One thing that didn't change from Groh to London was the topsy-turvy quarterback situation. While QBs changed frequently under Groh, under London they would leave the program and flourish elsewhere. As a result, Virginia's quarterback play has been some of the worst in the country over the past ten years. This recurring theme reemerged this spring when Greyson Lambert left a Virginia team that hadn't made a bowl game in four years and started for a preseason top-ten SEC team.

Big Plays

Nothing doomed the Cavaliers, especially in 2015, like big plays—both the ones they gave up and the ones they couldn't get. A win against Notre Dame evaporated with Will Fuller's ability to get behind the defense.

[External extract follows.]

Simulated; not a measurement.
{"formula": "LaAc4N5", "space_group": "I4", "property": "electric field gradients and quadrupole couplings", "method": {"name": "r²SCAN", "program": "dft", "known_error": "In our tests on 74 crystals, 83 quadrupole couplings of various elements lay typically 10% from the measured ones, and within 25% four times in five, though small ones can be far off."}, "notes": ["The gradients are for atoms at rest. Vzz is the tensor's principal value of largest size. A coupling is the size of eQVzz/h, for the isotope's tabulated quadrupole moment Q (Stone, IAEA, INDC(NDS)-0833, 2021). A site's number counts its element's sites in the structure's order.", "We haven't compared a gradient at Ac with measurement, so the known error doesn't cover it.", "The values leave out spin–orbit coupling."], "caution": "The crystal's structure or ground state is in some doubt; see the notes after the results.", "structure": {"cell": {"a": 8.453, "c": 5.848}, "sites": [["La", "2a", 0, 0, 0], ["Ac", "8c", 0.102, 0.2992, 0.5031], ["N", "2a", 0, 0, 0.591], ["N", "8c", 0.0966, 0.2957, 0.064]], "relaxed_in": "r²SCAN", "starting_structure": "a calculated one from the Alexandria database"}, "values": {"sites": {"La": {"Vzz_1e21_V_per_m2": 11.2, "asymmetry": 0.0, "isotope": "139La", "quadrupole_coupling_size_MHz": 55.7, "highest_NQR_line_MHz": 11.9}, "Ac": {"Vzz_1e21_V_per_m2": 16.3, "asymmetry": 0.3}, "N1": {"Vzz_1e21_V_per_m2": 0.37, "asymmetry": 0.0, "Vzz_axis": "along c (towards a neighbouring La)", "isotope": "14N", "quadrupole_coupling_size_MHz": 0.182, "highest_NQR_line_MHz": 0.137}, "N2": {"Vzz_1e21_V_per_m2": 0.79, "asymmetry": 0.8, "Vzz_axis": "towards a neighbouring Ac", "isotope": "14N", "quadrupole_coupling_size_MHz": 0.39, "highest_NQR_line_MHz": 0.37}}}, "ground_state": {"method": "r²SCAN", "program": "dft", "energy_above_hull_meV_per_atom": 0, "magnetic_order": "none"}, "notes_on_the_results": {"notes": ["By Löwdin's projections, N1's p orbital along the axis of Vzz holds 1.34 electrons, and the two across it 1.36 each on average; N2's p orbital along the axis of Vzz holds 1.35 electrons, and the two across it 1.36 each on average. These counts move charge from anions to cations, so they compare only between sites with like neighbours, and to about 0.03 electron. In our tests an imbalance of under 0.2 electron followed the gradient poorly.", "The remaining notes are on the crystal's structure and ground state.", "In r²SCAN, a gap as narrow as this crystal's is often half the real one, or less."]}, "run_times": {"this_property": ["r²SCAN single point with electric field gradients (10 atoms, 256 k-points): 30 s on 4 vCPUs (Intel Xeon).", "r²SCAN single point (10 atoms, 256 k-points): 43 s on 4 vCPUs (Intel Xeon).", "Together these used 4.9 vCPU-minutes."]}}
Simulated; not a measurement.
{"step": "CH3CHO* → CH3CO* + H*", "face": "δ-Ni₂Si(100)", "about": "Part of a network of reactions for the thermal atomic layer deposition of Ni2Si on itself. The slab was cut from the crystal at rev-vdW-DF2's lattice (a = 5.016, b = 3.715, c = 7.040 Å), and is 6.9 Å thick, with its lowest 44% of atoms held and Ni outermost. In rev-vdW-DF2 it had the lowest surface energy, by only 1 to 3%, of 57 endings of 9 low-index faces that aren't polar, each in its smallest cell, at chemical potentials midway between those of the film's equilibria with its two neighbouring solids. In rev-vdW-DF2's tests of this slab with Cl, CO and an adatom, a finer k-mesh than the energies' moved an energy of adsorption by up to 0.007 eV (0.5%), a wider cell (where the site was the same) by 0.009 eV (0.7%), and more held layers by 0.07 eV (5.0%), where the percentages are of those energies' mean size. The film is taken to be this form of the crystal, though it may grow in another, or be amorphous.", "method": "Plane-wave PAW DFT in our DFT code. rev-vdW-DF2 made the structures and vibrations, from starts that learned potentials proposed, and r²SCAN+rVV10, optB88-vdW and RPBE are single points on those structures. optB88-vdW is close kin to rev-vdW-DF2, so their agreement shows little, and RPBE has no dispersion, so it binds large fragments too weakly. A star marks what is adsorbed. Each fragment is alone in its cell on a clean face, where a film that grows is crowded and rough. Energies are electronic, with no zero-point energy unless they say so. The slab is Ni48Si24, with its lowest 32 atoms held, in a cell of 1.05 nm² by 25 Å, with a dipole correction. Its k-mesh is 2×2 shifted for structures and 3×3 for energies, which are extrapolated from a Gaussian smearing of 0.2 eV. Each energy had a search for lower electronic states. rev-vdW-DF2's also tested for a magnet, and the other methods have spin only where it found one. Reactants and products are each at their lowest found, and apart, from runs that aren't among those timed here. Free molecules and solids were relaxed in rev-vdW-DF2 too, in cells and meshes of their own, and each method has one cutoff for them and the slab. Atoms count as bonded within 1.22 times the sum of their covalent radii plus 0.1 Å, and hollows of different stacking aren't told apart.", "search": "The learned potential PET-MAD began 18 scans and 40 guesses with the bonds half made, and refined the lowest, which it also tried at 24 other places. Another learned potential climbed from 32 copies of the lowest tops. DFT tried 2 of the lowest paths, and a lower one may exist. Moves between sites and conformers are taken to be faster than the step. One calculator jumped between all these structures, which is the likely cause of any warning on its trajectory's energy.", "known_errors": ["Against 15 barriers of small molecules on Ru, Rh, Ir and NiAl, derived from measurements (three are those of functionals that match molecular beams, one of them RPBE), the mean absolute error was 0.41 eV (46% of the mean size) in rev-vdW-DF2, 0.50 (55%) in r²SCAN+rVV10, 0.35 (39%) in optB88-vdW and 0.16 (18%) in RPBE. On average rev-vdW-DF2 put the 7 from the gas 0.56 eV (77%) too low, the 5 splittings on the surface 0.29 eV (31%) too low and the 3 recombinations 0.28 eV (22%) too high. In rev-vdW-DF2, 29 differences between them of over 0.2 eV (0.87 on average) were 58% off, and 86% had the right sign. So rev-vdW-DF2 missed our pass mark (0.2 eV and 25%, with differences under 50% off and 85% right in sign). RPBE met it. Trends between faces are barely tested. No measured case had a halogen, a precursor or a large ligand, or was on Mo or a silicide.", "A random 162 steps were searched again on PET-MAD alone, about three times as hard and from another seed. In rev-vdW-DF2 its top was over 0.1 eV lower (about 14% of a typical barrier) in 24, and that much higher in 11. Only 10 of the lower ones were converged saddles that lead to the products, and those were at most 0.5 eV lower.", "As a test of the program alone, VASP made r²SCAN+rVV10 single points on the same structures for 83 steps of smaller fragments without spin. Its barriers differed from our DFT code's by a mean 0.003 eV (0.5% of their mean size), and by at most 0.01."], "outcome": "The top is a saddle that was converged on DFT's forces, with a negative curvature along its mode. DFT relaxations from its two sides gave the structures before and after it.", "top_above_the_reactants_eV": {"rev-vdW-DF2": 0.15, "r²SCAN+rVV10": 0.05, "optB88-vdW": 0.26, "RPBE": 0.3, "range": "0.25 eV, 132% of their mean size (0.21 eV without RPBE)"}, "top_above_the_free_molecule_eV": {"rev-vdW-DF2": -0.8, "r²SCAN+rVV10": -1.04, "optB88-vdW": -0.71, "RPBE": -0.03, "range": "1.01 eV, 157% of their mean size (0.33 eV without RPBE)", "signs": "too near zero to tell"}, "reaction_energy_eV": {"rev-vdW-DF2": -0.23, "r²SCAN+rVV10": -0.34, "optB88-vdW": -0.14, "RPBE": -0.09, "range": "0.25 eV, 125% of their mean size (0.20 eV without RPBE)", "signs": "agree"}, "rates": {"about": "By transition-state theory, at kT/h over the highest in free energy of the top and the two sides, with no tunnelling, diffusion or count of equivalent paths. Where two fragments meet, a constant is per site, and is to be multiplied by both coverages. The adsorbate's atoms vibrate harmonically on a rigid slab, with imaginary modes and those under 50 cm⁻¹ raised to that, which understates the entropy of what is loosely bound.", "°C": [200, 300, 400], "forward": {"rev-vdW-DF2_zero_point_change_to_the_top_eV": -0.13, "rev-vdW-DF2_prefactor_over_the_top_at_300_°C_per_s": "1.2e+12", "log10_rate_constant_per_s": {"rev-vdW-DF2": [11.8, 11.9, 11.9], "r²SCAN+rVV10": [12.8, 12.7, 12.7], "optB88-vdW": [10.6, 10.9, 11.1], "RPBE": [10.1, 10.5, 10.8], "range": [2.7, 2.2, 1.9], "range_without_RPBE": [2.2, 1.8, 1.6]}}, "backward": {"rev-vdW-DF2_zero_point_change_to_the_top_eV": 0.0, "rev-vdW-DF2_prefactor_over_the_top_at_300_°C_per_s": "4.3e+12", "log10_rate_constant_per_s": {"rev-vdW-DF2": [8.6, 9.3, 9.8], "r²SCAN+rVV10": [8.4, 9.2, 9.7], "optB88-vdW": [8.3, 9.1, 9.6], "RPBE": [8.4, 9.2, 9.7], "range": [0.3, 0.2, 0.2], "range_without_RPBE": [0.3, 0.2, 0.2]}}, "from_the_gas": {"about": "Of an ideal gas that is trapped at every collision, and then either leaves or takes this step, on 15 sites a nm².", "collisions_per_site_and_s_at_10_Pa": [12000.0, 11000.0, 10000.0], "log10_chance_per_collision": {"rev-vdW-DF2": [0.0, 0.0, 0.0], "r²SCAN+rVV10": [0.0, 0.0, 0.0], "optB88-vdW": [0.0, 0.0, 0.0], "RPBE": [-3.4, -3.5, -3.5], "range": [3.4, 3.5, 3.5], "range_without_RPBE": [0.0, 0.0, 0.0]}}}, "in_rev-vdW-DF2": {"apart": {"CH3CHO*": "O to 1 Ni", "CH3CO*": "C to 1 Ni; O to 1 Ni", "H*": "H to 2 Ni"}, "along_the_path": {"before": {"eV_against_the_top_on_the_structures_mesh": -0.1, "parting_C5–H6_Å": 1.21, "bonded": "C to 1 Ni; H to 1 Ni; O to 1 Ni"}, "top": {"eV_against_the_top_on_the_structures_mesh": 0.0, "parting_C5–H6_Å": 1.52, "bonded": "C to 1 Ni; H to 1 Ni; O to 1 Ni"}, "after": {"eV_against_the_top_on_the_structures_mesh": -0.35, "parting_C5–H6_Å": 2.4, "bonded": "C to 1 Ni; H to 2 Ni; O to 1 Ni"}}, "at_the_top": {"bonds_to_the_slab_Å": {"C5–Ni(s)": [1.92], "H6–Ni(s)": [1.55], "O7–Ni(s)": [1.97]}, "own_bonds_Å": {"C1–H2": 1.1, "C1–H3": 1.1, "C1–H4": 1.1, "C1–C5": 1.5, "C5–O7": 1.26}, "bader_charge_e": -0.33, "bader_charges_e": {"C1": 0.01, "H2": 0.04, "H3": 0.03, "H4": 0.04, "C5": 0.7, "H6": -0.06, "O7": -1.1}, "work_function_eV": {"clean": 4.95, "with_it": 4.55}, "d_band_centre_of_the_bonded_atoms_when_clean_eV": -1.33, "largest_move_of_a_slab_atom_Å": 0.43, "wavenumbers_cm-1": "672i 61 114 145 166 243 317 495 585 692 942 969 1058 1326 1400 1415 1441 1699 2933 2997 3046", "structure_Å": "C1 0.00 0.00 2.92; H2 -0.84 -0.71 2.96; H3 0.94 -0.57 2.91; H4 -0.05 0.64 3.82; C5 -0.16 0.84 1.68; H6 1.18 1.34 1.18; O7 -1.05 1.73 1.68; Ni(s) 0.79 0.32 0.09; Ni(s) -1.68 2.64 0.06"}}, "notes": ["No barrier was sought between the gas and its adsorbed state."], "run_times": ["a search for a fragment's poses with the learned potential PET-MAD (79 atoms): 543 s on 16 vCPUs (AMD EPYC).", "a search for a step's saddles with the learned potential PET-MAD (79 atoms): 1,004 s on 16 vCPUs (AMD EPYC).", "rev-vdW-DF2 search for a saddle and its ends in our DFT code, with the learned potential PET-MAD choosing the steps (79 atoms): 691 s on 16 vCPUs (Intel Xeon).", "rev-vdW-DF2 relaxation of a slab in our DFT code (72 atoms): 23 s on 16 vCPUs (AMD EPYC).", "rev-vdW-DF2 single point on a slab in our DFT code, with a search for lower electronic states, 3 runs (72 to 79 atoms): 17 to 340 s each on 16 vCPUs (AMD EPYC, Intel Xeon).", "r²SCAN+rVV10 single point on a slab in our DFT code, with a search for lower electronic states, 2 runs (72 to 79 atoms): 100 to 176 s each on 16 vCPUs (AMD EPYC).", "optB88-vdW single point on a slab in our DFT code, with a search for lower electronic states, 2 runs (72 to 79 atoms): 37 to 55 s each on 16 vCPUs (AMD EPYC).", "RPBE single point on a slab in our DFT code, with a search for lower electronic states, 2 runs (72 to 79 atoms): 30 to 49 s each on 16 vCPUs (AMD EPYC, Intel Xeon).", "searches for saddles and their ends with a learned potential, and not DFT (79 atoms): 19 s on one shared H100.", "rev-vdW-DF2 force constants of an adsorbate by finite differences in our DFT code, 2 runs (79 atoms): 809 to 900 s each on 16 vCPUs (Intel Xeon)."]}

In the final game against Virginia Tech, the Hoos gave up 141 yards on three plays but only 163 on the other 56. When a UVa opponent could struggle for the vast majority of a game but get points with one or two outbursts, the Hoos often couldn't respond.

Penalties

Virginia is 113th this season in penalties per game, averaging 7.5 a game. Over the last six years, we've taken to calling an illegal substitution or illegal participation penalty the Mike London Special—who can forget KHALEK GET OFF THE FIELD? London's teams never seemed to display the mental discipline that kept them from committing silly errors.

The Ugly

Rivalry Records

0-6 against Virginia Tech. 1-5 against North Carolina. London inherited a six-year losing streak to VPISU but extended it another six years on his own. The Carolina results were even more disheartening, as the Hoos lost by more than 20 points in three games under London.

Special Teams

Entering Saturday's tilt, the Hoos were 104th in FootballOutsider's FEI special teams rankings. This is familiar territory, as Virginia consistently rated among the bottom half of the FBS (including a second-to-last finish in 2012). The inability to make correct decisions on returning kickoffs out of the end zone seemed to put UVa behind the eight ball more drives than it helped them.

Decision Making

How many games were piddled away by decisions that made absolutely no sense? The 2012 loss to Tech, when London didn't use his timeouts to give the Hoos the ball back with time to do anything in favor of icing the Hokies' kicker, was the crowning mal-accomplishment in this regard.